PROMPT –
Set down exactly the lines in the records below that run from the line with "- CoRhTa (P6_3/mmc), +3%" to the line with "- NbTa4TiC6 (P3m1): r2SCAN", inclusive, and nothing more.

SOURCE RECORDS –
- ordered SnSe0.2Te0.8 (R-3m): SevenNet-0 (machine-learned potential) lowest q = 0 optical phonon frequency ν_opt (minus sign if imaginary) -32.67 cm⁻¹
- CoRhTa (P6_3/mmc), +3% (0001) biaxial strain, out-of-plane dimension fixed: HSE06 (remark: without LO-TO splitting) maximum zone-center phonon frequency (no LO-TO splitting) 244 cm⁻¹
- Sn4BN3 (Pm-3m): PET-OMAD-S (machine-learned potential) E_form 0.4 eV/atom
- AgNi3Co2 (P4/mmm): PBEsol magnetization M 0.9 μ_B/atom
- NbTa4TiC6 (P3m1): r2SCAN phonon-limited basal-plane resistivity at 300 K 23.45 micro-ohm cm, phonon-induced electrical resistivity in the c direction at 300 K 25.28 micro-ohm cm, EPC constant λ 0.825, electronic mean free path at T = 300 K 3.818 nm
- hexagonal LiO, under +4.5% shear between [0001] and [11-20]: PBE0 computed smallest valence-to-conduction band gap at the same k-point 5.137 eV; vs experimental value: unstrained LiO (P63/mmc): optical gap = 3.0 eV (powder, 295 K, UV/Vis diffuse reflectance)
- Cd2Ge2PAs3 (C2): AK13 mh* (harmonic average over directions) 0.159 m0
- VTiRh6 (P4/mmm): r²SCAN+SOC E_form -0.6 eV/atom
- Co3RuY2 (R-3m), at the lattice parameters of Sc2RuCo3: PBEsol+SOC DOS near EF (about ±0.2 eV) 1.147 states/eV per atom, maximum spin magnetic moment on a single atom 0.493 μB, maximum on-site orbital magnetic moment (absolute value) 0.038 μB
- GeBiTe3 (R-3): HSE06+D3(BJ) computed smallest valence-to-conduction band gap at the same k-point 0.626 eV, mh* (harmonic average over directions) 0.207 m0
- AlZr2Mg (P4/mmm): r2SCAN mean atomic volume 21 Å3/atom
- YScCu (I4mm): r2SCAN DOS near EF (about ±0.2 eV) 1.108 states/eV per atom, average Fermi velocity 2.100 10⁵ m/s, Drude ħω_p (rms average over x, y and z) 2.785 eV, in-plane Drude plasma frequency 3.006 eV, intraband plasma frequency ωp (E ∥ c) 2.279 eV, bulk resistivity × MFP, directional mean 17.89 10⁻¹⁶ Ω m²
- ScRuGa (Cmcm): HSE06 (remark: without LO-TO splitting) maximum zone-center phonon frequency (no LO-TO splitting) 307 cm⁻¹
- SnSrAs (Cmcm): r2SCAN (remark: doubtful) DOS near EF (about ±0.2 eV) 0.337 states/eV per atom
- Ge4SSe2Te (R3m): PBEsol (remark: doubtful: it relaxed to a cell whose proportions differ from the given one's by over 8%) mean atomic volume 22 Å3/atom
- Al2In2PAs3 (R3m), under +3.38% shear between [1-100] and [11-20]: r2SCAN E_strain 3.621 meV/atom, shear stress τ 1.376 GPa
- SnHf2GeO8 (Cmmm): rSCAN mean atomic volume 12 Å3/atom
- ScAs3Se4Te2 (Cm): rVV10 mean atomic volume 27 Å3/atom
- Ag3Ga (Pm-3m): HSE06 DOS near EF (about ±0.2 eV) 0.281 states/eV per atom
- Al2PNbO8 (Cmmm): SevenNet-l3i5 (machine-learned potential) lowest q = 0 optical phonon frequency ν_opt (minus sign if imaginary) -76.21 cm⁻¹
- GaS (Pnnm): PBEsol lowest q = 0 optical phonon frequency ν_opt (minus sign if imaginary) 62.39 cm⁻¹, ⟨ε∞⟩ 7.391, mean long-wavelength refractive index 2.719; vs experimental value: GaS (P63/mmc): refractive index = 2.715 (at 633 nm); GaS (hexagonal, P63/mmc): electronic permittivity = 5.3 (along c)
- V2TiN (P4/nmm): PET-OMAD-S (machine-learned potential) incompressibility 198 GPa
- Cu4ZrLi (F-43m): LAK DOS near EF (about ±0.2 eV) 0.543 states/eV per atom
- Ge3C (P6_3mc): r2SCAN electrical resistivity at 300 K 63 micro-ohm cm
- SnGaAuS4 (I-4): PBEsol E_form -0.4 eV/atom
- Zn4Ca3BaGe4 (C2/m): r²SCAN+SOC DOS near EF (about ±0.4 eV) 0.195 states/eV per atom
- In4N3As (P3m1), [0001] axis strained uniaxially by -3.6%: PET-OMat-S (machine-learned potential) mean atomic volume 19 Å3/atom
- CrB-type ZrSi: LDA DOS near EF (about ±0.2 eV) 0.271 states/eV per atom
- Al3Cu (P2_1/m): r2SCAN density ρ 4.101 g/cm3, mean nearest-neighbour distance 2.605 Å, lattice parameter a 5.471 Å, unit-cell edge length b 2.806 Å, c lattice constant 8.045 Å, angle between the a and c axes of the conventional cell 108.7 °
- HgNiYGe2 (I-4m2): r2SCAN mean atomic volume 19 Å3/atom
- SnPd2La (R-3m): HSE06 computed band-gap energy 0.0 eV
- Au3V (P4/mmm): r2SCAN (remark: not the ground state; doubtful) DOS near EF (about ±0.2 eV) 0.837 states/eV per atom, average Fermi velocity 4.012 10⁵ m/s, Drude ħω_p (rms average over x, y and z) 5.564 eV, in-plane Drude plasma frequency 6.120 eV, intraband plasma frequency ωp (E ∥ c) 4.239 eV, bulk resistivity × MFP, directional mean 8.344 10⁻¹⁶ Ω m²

RESPONSE AREA –
- CoRhTa (P6_3/mmc), +3% (0001) biaxial strain, out-of-plane dimension fixed: HSE06 (remark: without LO-TO splitting) maximum zone-center phonon frequency (no LO-TO splitting) 244 cm⁻¹
- Sn4BN3 (Pm-3m): PET-OMAD-S (machine-learned potential) E_form 0.4 eV/atom
- AgNi3Co2 (P4/mmm): PBEsol magnetization M 0.9 μ_B/atom
- NbTa4TiC6 (P3m1): r2SCAN phonon-limited basal-plane resistivity at 300 K 23.45 micro-ohm cm, phonon-induced electrical resistivity in the c direction at 300 K 25.28 micro-ohm cm, EPC constant λ 0.825, electronic mean free path at T = 300 K 3.818 nm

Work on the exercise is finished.